Keras Network Learner produces many GB's on tempfiles on Ubuntu

I followed the webinar Deep Learning for Image Analysis and tried to run the workflows for the Image Captioning on my Virtualbox environment with Ubuntu 20.04 using Knime 4.1.3 with all the Deep learning setup things for Python.

The workflows 1 till 3 went okay, but the fourth one ran after a number of hours into a disc space issue. At this point I asked one of the presenters of the webinar, Benjamin Wilhelm (@bwilhelm), for assistance.

The next is a summary of what happened since.
The workflow should normally be able to execute with 10GB of discspace, but with over 60GB available at the start of the execution it still required more on my Ubuntu VBox as was shown in the console


*** Welcome to KNIME Analytics Platform v4.1.3.v202005121100 ***
*** Copyright by KNIME AG, Zurich, Switzerland ***


Log file is located at: /home/jan/knime-workspace/.metadata/knime/knime.log
WARN FontStore Using the system default font for annotations: Font {139676975991072}
WARN Python Script (1⇒1) 0:11 :38: UserWarning: The following words could not be found in the GLOVE dictionary.
#####
ASSIGNED TASK - List every non-blank line that follows "as was shown in the console" in the forum post about Keras Network Learner tempfiles, keeping the original order.
#####
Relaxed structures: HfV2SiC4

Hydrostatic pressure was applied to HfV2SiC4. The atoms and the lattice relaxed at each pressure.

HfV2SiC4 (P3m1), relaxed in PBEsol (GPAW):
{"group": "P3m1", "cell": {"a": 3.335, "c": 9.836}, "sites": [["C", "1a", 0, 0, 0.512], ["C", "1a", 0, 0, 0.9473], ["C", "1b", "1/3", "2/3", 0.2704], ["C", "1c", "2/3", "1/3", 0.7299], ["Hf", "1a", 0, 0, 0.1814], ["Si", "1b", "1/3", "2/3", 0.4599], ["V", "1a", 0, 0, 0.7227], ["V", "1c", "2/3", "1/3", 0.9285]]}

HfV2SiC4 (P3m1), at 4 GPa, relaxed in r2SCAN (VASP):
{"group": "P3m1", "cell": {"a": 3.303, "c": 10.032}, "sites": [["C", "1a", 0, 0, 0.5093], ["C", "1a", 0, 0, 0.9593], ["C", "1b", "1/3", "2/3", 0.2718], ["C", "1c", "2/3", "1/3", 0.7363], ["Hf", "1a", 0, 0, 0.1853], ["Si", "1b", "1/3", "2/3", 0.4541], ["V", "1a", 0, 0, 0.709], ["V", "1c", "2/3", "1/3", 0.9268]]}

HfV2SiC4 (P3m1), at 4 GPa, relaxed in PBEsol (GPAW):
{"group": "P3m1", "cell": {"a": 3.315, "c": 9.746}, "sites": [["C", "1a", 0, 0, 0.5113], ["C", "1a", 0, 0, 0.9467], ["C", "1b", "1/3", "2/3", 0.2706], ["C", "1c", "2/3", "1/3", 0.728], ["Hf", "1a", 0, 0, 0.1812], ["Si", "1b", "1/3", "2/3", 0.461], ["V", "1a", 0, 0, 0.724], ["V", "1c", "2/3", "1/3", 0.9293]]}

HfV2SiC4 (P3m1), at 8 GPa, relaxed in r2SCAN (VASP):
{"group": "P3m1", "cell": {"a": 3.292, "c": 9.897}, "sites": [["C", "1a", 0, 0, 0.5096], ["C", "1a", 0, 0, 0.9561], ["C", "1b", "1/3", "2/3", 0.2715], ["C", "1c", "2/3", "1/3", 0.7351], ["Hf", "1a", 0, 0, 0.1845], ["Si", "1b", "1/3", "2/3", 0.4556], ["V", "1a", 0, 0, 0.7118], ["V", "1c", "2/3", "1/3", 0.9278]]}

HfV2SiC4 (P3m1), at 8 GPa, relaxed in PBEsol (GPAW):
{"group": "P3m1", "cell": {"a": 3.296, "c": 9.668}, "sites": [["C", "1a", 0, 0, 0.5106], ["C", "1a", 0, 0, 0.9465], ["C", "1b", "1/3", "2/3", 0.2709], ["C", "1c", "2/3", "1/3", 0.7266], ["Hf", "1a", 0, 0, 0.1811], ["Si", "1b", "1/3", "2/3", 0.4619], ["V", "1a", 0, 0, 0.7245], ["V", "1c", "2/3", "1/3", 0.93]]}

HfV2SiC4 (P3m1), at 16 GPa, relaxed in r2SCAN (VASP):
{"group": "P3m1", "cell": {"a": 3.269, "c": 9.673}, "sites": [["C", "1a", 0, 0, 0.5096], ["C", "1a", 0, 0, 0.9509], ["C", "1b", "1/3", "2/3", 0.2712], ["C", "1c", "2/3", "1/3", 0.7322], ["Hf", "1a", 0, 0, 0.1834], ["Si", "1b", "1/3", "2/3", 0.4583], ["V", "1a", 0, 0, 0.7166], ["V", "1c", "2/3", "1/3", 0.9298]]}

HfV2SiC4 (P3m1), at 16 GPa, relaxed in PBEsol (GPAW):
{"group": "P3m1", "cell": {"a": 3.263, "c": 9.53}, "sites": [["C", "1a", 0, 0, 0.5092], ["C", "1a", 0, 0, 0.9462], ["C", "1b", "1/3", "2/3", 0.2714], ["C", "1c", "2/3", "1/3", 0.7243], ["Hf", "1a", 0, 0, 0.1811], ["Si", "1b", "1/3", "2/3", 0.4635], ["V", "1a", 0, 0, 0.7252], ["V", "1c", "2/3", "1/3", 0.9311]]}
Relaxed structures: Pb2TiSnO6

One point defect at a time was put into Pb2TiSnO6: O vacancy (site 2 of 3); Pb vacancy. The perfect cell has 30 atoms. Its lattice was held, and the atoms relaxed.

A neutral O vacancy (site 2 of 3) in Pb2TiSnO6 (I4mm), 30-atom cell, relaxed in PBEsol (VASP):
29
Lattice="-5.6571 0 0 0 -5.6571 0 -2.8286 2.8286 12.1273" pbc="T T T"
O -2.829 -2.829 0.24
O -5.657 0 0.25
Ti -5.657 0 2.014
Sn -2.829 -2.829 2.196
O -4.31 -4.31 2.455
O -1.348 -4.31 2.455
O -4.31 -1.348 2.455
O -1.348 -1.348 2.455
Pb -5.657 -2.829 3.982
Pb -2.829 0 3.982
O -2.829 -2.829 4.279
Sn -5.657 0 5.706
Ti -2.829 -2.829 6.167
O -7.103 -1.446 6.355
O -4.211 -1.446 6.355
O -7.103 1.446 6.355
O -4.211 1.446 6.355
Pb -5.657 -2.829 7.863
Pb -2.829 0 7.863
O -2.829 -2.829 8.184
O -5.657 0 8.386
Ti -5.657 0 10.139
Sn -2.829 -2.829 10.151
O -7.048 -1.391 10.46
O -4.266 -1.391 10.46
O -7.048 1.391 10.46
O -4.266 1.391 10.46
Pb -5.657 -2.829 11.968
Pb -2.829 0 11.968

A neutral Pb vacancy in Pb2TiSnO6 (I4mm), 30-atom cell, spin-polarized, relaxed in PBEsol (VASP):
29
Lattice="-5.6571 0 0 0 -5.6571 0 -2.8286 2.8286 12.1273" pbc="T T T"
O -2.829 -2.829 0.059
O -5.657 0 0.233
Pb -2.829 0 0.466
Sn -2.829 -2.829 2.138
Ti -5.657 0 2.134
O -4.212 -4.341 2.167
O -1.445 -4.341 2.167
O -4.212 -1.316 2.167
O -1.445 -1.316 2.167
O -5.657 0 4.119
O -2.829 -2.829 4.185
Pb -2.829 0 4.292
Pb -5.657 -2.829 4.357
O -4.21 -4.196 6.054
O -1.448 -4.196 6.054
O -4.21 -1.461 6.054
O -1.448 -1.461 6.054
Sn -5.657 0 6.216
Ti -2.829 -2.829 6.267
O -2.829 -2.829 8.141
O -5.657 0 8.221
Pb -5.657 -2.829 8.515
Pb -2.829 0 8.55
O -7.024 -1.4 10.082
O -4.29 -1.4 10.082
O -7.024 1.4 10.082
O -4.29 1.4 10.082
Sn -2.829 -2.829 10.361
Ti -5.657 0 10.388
#####
TASK OUTPUT -
*** Welcome to KNIME Analytics Platform v4.1.3.v202005121100 ***
*** Copyright by KNIME AG, Zurich, Switzerland ***
Log file is located at: /home/jan/knime-workspace/.metadata/knime/knime.log
WARN FontStore Using the system default font for annotations: Font {139676975991072}
WARN Python Script (1⇒1) 0:11 :38: UserWarning: The following words could not be found in the GLOVE dictionary.